====== Extract provided ======

Many times when writing syndication or ad tracking scripts it is important to track what search bots are clicking through your links, as opposed to an actual users; thus allowing you to better track actual user interaction over bot interaction. Here is a script we wrote to accomplish the function.
First we compile an array of all the known search bots. (Although this is not comprehensive, it does cover the main web crawlers – and we will update it as we see the need.)
//********************* || LIST OF KNOWN SEARCH BOTS ||
function GetBotList(){
$BotList = array("Teoma", "alexa", "froogle", "Gigabot", "inktomi", "looksmart", "URL_Spider_SQL", "Firefly", "NationalDirectory", "Ask Jeeves", "TECNOSEEK", "InfoSeek", "WebFindBot", "girafabot", "crawler", "www.galaxy.com", "Googlebot", "Googlebot/2.1", "Google Webmaster", "Scooter", "Scooter", "Slurp", "msnbot", "appie", "FAST", "WebBug", "Spade", "ZyBorg", "rabaz", "Baiduspider", "Feedfetcher-Google", "TechnoratiSnoop", "Rankivabot", "Mediapartners-Google", "Sogou web spider", "WebAlta Crawler", "MJ12bot");
return $BotList;
}
Next, we scan through the search bot array and match it up against out $_SERVER['HTTP_USER_AGENT'] variable.
//********************* || SEARCH BOT DETECTION FUNCTION ||
function DetectBot(){
$BotList = GetBotList();
foreach($BotList as $bot) {
if(ereg($bot, $_SERVER['HTTP_USER_AGENT'])) {
$thebot = "BOT: " . $bot;
return $thebot;
}
}
}
Finally, we use the PHP get_browser() function to format and return everything pretty and double check the code against $_SERVER['HTTP_USER_AGENT'].

======

## What this task involves
State for each of these claims, with yes or no, whether it agrees with the text on search bot detection, and quote the words that decide it: (a) the list of search bots is comprehensive; (b) the list covers the main web crawlers; (c) the PHP get_browser() function is used in the final step.

====== Records provided ======

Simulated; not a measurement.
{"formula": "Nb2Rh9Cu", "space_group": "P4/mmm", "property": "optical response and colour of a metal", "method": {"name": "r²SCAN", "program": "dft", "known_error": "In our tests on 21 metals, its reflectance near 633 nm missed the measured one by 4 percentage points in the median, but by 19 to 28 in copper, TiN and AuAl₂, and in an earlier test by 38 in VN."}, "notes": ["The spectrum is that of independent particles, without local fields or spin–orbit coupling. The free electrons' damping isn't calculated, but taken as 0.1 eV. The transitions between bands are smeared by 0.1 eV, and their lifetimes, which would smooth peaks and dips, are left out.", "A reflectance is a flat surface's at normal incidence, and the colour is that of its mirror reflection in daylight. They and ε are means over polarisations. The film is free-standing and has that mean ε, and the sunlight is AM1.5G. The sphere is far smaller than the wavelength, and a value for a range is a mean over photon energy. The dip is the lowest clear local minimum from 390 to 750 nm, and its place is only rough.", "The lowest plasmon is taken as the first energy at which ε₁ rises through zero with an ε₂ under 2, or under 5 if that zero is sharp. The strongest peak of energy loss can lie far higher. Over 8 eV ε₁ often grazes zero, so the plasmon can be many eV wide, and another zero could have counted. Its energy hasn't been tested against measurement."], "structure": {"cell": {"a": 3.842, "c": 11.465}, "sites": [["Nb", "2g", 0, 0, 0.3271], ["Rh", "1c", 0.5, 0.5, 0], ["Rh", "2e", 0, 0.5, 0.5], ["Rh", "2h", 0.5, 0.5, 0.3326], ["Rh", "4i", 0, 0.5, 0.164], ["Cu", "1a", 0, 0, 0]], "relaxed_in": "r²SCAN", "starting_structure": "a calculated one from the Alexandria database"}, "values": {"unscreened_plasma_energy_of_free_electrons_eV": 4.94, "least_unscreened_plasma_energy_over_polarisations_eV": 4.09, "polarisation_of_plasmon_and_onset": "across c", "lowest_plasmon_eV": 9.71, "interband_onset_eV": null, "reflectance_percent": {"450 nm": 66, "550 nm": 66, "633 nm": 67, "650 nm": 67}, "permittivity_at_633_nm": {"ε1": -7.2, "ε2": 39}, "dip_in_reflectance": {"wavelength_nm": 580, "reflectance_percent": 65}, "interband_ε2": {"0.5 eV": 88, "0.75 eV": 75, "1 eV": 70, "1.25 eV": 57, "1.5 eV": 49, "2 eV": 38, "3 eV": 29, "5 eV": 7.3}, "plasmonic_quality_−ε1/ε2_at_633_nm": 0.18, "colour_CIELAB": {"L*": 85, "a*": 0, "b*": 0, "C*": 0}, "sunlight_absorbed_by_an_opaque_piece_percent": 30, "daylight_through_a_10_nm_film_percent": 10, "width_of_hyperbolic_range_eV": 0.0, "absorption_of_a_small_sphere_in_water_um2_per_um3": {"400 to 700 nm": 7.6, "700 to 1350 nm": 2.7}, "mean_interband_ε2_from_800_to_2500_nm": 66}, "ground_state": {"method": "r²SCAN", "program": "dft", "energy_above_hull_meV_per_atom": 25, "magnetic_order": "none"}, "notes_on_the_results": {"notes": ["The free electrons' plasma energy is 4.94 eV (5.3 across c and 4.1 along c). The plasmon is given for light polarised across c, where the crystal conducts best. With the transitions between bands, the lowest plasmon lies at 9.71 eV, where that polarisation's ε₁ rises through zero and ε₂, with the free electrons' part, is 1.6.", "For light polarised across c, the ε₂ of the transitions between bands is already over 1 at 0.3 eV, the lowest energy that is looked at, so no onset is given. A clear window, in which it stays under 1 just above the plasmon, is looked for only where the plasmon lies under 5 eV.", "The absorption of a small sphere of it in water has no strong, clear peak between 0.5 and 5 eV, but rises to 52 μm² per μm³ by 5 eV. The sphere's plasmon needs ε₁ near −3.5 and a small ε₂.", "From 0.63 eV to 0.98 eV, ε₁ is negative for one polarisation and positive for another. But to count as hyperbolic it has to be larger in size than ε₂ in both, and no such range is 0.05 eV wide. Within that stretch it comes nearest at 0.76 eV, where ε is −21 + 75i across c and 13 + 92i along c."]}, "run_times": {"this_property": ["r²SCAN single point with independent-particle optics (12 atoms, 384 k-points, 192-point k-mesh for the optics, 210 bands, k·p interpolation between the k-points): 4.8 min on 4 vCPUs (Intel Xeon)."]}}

======
====== Records provided ======

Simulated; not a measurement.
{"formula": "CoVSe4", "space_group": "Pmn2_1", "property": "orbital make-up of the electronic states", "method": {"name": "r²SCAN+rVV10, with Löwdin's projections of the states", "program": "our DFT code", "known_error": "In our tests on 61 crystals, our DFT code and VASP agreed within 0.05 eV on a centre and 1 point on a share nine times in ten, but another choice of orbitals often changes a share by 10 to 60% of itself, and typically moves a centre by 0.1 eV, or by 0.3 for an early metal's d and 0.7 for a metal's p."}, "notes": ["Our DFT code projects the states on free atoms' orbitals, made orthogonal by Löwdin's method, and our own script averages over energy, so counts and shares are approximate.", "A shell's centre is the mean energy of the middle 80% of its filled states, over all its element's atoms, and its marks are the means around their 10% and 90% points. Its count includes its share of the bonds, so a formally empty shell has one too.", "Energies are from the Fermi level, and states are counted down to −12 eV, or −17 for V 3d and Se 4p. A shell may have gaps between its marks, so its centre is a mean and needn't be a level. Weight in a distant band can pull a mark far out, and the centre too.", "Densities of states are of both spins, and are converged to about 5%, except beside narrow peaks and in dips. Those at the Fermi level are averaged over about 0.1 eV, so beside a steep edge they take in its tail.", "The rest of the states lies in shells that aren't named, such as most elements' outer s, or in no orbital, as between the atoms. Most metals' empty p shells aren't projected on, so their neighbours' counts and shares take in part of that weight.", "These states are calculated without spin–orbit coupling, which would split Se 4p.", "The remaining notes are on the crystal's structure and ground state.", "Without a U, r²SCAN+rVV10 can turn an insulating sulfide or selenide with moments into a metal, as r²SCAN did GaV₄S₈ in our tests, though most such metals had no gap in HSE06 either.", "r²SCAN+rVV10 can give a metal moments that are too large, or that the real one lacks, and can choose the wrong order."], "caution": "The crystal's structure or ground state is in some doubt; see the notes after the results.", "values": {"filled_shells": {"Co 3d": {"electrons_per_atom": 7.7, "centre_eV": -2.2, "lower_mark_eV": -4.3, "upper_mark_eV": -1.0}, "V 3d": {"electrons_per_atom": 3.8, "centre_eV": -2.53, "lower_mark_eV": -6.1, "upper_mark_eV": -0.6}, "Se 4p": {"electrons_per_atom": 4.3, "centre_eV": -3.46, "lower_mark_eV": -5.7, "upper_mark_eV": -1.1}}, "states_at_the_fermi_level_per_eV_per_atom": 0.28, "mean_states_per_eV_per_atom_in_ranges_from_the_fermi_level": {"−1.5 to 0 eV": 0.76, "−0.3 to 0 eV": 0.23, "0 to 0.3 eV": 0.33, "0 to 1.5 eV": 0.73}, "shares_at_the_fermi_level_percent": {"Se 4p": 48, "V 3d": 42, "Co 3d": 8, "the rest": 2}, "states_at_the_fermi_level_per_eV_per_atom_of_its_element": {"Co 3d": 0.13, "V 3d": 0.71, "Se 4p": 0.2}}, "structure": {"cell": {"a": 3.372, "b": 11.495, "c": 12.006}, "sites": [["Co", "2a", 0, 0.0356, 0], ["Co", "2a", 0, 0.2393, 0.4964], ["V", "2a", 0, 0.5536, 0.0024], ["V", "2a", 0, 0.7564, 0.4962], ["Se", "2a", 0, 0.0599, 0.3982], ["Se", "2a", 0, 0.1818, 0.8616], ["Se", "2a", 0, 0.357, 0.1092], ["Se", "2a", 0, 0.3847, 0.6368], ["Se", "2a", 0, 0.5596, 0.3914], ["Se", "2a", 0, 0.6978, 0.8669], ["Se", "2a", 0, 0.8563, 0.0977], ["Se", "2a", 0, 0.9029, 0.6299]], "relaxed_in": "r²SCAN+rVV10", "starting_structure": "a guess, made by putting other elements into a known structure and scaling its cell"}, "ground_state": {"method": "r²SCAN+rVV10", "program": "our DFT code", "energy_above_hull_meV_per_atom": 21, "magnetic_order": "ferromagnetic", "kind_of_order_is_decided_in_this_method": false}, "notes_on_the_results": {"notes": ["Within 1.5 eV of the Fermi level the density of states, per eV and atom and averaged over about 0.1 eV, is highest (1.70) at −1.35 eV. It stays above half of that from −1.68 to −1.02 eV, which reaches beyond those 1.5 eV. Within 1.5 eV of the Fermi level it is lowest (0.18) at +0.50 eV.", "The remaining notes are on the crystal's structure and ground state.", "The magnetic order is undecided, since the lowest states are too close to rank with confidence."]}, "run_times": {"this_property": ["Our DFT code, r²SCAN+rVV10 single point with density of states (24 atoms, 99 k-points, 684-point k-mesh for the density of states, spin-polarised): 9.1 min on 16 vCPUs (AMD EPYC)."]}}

======
====== Records provided ======

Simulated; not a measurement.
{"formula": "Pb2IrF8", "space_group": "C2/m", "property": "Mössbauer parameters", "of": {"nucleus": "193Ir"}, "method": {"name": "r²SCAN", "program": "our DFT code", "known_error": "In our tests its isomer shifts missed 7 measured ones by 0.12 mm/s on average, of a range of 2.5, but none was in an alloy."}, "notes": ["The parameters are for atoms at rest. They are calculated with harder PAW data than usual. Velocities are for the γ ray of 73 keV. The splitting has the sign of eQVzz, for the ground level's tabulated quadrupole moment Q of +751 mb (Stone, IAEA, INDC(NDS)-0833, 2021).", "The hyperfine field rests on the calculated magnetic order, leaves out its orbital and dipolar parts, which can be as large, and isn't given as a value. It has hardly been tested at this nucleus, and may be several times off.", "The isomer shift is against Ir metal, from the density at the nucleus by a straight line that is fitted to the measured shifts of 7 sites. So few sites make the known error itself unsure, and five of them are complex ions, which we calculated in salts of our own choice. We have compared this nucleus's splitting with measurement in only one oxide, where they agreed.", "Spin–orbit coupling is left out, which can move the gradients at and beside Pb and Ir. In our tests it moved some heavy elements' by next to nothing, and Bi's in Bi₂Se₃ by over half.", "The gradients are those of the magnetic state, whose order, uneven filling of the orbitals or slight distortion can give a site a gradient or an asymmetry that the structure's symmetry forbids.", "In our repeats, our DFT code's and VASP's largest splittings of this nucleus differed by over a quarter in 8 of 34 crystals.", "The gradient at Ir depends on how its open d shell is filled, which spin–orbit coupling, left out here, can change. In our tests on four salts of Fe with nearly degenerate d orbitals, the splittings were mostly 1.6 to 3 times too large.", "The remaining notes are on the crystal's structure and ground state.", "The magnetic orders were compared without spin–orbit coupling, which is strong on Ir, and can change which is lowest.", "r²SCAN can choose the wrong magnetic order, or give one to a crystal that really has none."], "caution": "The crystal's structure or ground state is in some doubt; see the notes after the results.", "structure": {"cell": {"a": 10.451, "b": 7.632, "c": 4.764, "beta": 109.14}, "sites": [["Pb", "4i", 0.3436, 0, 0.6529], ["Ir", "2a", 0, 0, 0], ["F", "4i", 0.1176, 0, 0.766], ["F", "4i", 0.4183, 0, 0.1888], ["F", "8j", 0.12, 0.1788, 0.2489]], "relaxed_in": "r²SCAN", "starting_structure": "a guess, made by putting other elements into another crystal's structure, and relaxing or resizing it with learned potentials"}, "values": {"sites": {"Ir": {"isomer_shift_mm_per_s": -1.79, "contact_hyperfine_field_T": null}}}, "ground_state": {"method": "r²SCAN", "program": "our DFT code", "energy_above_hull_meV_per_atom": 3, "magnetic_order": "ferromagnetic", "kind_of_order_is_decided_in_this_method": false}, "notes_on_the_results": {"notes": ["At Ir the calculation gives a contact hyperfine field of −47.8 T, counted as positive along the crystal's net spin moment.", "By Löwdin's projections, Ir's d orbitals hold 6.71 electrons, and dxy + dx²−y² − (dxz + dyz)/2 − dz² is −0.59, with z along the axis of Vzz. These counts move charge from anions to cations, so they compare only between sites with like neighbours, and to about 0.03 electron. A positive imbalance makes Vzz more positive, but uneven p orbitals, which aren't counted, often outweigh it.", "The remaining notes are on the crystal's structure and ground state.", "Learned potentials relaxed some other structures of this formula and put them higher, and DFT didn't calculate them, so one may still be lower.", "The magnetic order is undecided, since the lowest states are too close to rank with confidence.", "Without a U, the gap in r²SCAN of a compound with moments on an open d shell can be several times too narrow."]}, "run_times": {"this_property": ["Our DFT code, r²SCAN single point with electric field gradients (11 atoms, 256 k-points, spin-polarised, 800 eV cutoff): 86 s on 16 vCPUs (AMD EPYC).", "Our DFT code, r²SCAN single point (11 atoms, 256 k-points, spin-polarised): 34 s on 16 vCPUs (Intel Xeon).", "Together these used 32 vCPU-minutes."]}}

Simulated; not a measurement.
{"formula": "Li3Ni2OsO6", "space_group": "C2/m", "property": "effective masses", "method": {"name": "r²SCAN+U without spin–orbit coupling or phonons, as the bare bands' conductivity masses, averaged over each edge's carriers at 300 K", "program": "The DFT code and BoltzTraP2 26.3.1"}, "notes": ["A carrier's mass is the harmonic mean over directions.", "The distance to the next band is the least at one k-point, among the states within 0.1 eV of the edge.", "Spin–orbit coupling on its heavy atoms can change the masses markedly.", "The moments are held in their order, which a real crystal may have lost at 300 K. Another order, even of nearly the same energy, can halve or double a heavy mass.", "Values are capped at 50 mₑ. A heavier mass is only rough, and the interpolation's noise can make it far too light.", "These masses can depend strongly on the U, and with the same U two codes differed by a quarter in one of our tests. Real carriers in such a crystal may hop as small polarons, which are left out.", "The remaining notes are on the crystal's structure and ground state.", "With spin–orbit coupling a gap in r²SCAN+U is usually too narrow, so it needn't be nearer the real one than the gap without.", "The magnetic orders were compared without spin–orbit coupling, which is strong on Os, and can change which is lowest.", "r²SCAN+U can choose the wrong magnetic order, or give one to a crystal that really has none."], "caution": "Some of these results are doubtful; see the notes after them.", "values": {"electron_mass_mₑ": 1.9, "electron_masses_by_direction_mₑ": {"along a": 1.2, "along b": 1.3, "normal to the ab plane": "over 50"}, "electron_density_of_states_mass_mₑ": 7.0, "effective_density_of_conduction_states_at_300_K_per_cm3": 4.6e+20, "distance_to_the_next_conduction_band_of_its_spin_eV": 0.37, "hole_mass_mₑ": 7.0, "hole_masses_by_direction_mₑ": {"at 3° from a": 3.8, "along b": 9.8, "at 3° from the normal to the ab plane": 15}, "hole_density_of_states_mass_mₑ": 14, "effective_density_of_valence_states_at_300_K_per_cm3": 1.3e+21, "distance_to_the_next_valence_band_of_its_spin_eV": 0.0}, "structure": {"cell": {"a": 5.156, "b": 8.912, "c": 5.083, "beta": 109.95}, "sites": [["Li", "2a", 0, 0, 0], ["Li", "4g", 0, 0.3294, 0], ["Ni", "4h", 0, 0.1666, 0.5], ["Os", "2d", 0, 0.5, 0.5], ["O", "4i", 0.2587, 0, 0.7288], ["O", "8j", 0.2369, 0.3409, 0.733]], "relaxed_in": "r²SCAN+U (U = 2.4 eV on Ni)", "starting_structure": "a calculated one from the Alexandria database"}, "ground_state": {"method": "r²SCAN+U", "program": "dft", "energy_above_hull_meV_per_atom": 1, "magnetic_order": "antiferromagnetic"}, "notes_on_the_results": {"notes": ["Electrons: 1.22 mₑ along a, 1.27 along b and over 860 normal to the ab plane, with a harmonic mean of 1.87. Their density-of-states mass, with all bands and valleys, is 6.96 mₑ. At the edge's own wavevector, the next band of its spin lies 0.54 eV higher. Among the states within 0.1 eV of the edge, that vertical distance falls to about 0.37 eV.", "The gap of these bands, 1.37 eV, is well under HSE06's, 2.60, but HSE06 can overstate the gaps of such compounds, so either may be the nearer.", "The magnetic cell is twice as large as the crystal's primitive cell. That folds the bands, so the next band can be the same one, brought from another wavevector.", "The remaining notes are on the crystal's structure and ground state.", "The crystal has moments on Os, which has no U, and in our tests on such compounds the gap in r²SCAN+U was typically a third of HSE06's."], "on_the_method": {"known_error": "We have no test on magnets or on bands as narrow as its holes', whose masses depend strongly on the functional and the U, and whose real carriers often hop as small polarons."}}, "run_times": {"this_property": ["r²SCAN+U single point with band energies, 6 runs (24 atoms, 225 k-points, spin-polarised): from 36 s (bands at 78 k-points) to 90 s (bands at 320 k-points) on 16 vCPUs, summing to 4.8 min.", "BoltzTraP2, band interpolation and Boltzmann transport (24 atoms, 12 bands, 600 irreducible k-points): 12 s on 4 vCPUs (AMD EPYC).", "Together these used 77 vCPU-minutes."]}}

======

## Completed exercise
(a) No: "this is not comprehensive"
(b) Yes: "it does cover the main web crawlers"
(c) Yes: "Finally, we use the PHP get_browser() function"